Sampler gets stuck in hierarchical logistic regression

Hi there,

I’m using pymc v5.22 to estimate coefficients for a hierarchical logistic regression. However, my sampler sometimes gets stuck in some sort of degeneracy at the start of the run and rushes through the sampling steps with 0 step size, resulting in parameter samples that are all one value. Not all starting points are like this, some sample just fine. I figure the places where the sampler fails are points where my posterior gradient is zero, or perhaps there is an over/underflow issue due to the use of the inverse logit. I’ve tried tweaking my prior variances to avoid these areas to no effect.
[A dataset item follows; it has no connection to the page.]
Output of a DFT surrogate for possibly hypothetical materials (not simulated directly):

At the ML-DFT-HSE06 level, a (010)-oriented Cu2CaSiSe2P2 surface [P2_1] (from the bulk band edges) shows an E_vac − E_VBM of 5.4 eV. At the ML-r2SCAN+rVV10 level, amorphous Al47Si37Hf16 oxide (remark: a learned potential made the glass) shows a modulus of elasticity in tension of 108 GPa. At the ML-r2SCAN+rVV10 level, K2CaY2Te5 [R3m] shows a shear modulus G of 20 GPa. At the ML-r2SCAN+rVV10 level, C13H14BrNO2Mo2 [P2_1] shows a formation energy per atom of -0.2 eV atom⁻¹. At the ML model of a dielectric-dependent hybrid + SOC level, β-In0.25Ga1.75O3/β-Al1.5Ga0.5O3 on β-In0.25Ga1.75O3(−201) (remark: this method failed a lab check) shows a band offset CBM(β-Al1.5Ga0.5O3) − CBM(β-In0.25Ga1.75O3) of 1.1 eV. According to ML-DD-RSH-CAM, K_Ba in BaAuSF [Cmme] (remark: further charges may be stable) has a (0/-) thermodynamic transition level above the valence band edge of 0.1 eV. At the ML-DFT-r2SCAN level, Yb5Cu3Rh [P63/mcm] shows a predicted VBM–CBM gap of 0.0 eV. At the ML-DFT-r2SCAN level, amorphous Ti70Pd20La10 (remark: a learned potential made the glass) shows a ΔE_form of -0.1 eV atom⁻¹. At the ML-r2SCAN+rVV10 level, CaCd2ZnTe4 [I-4] shows a hole eff. mass of 1.0 mₑ. At the ML-HSE06 + SOC level, the SiGe (Ge fraction 0.75)/In0.875Ga0.125As0.125P0.875 heterojunction grown on GaAs(110) (remark: this method failed a lab check) shows a band offset CBM(In0.875Ga0.125As0.125P0.875) − CBM(Si0.25Ge0.75) of 0.0 eV. According to ML-DFT-r2SCAN, PbY2ZrO6 [C2] has a hole eff. mass of 1.8 mₑ. At the ML-DFT-HSE06 level, Rb4CoO4 [C2] shows a predicted VBM–CBM gap of 3.2 eV.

Here is some simulated data and model code that reproduces the effect

import pymc as pm
import numpy as np
from scipy import stats

#################
##Simulate Data##
#################

#Population params
alpha_mu = -2
alpha_sigma = 0.2

beta_1_mu = 0.1
beta_1_sigma = 0.1

beta_2_mu = -0.2
beta_2_sigma = 0.1

levels = 5
N = 1000

#group indices
idx = np.repeat(np.arange(levels), repeats=N // levels)

#Coefficients for each group
coef_0 = stats.norm(alpha_mu, alpha_sigma).rvs(levels)
coef_1 = stats.norm(beta_1_mu, beta_1_sigma).rvs(levels)
coef_2 = stats.norm(beta_2_mu, beta_2_sigma).rvs(levels)

X = stats.norm(0, 10).rvs((N, 2))

p_sim = np.ones(N) * -5

#Compute p
for i in range(N):
    l = idx[i]
    p_sim[i] = 1 / (1 + np.exp(-1 * (coef_0[l] + coef_1[l] * X[i, 0] + coef_2[l] * X[i, 1])))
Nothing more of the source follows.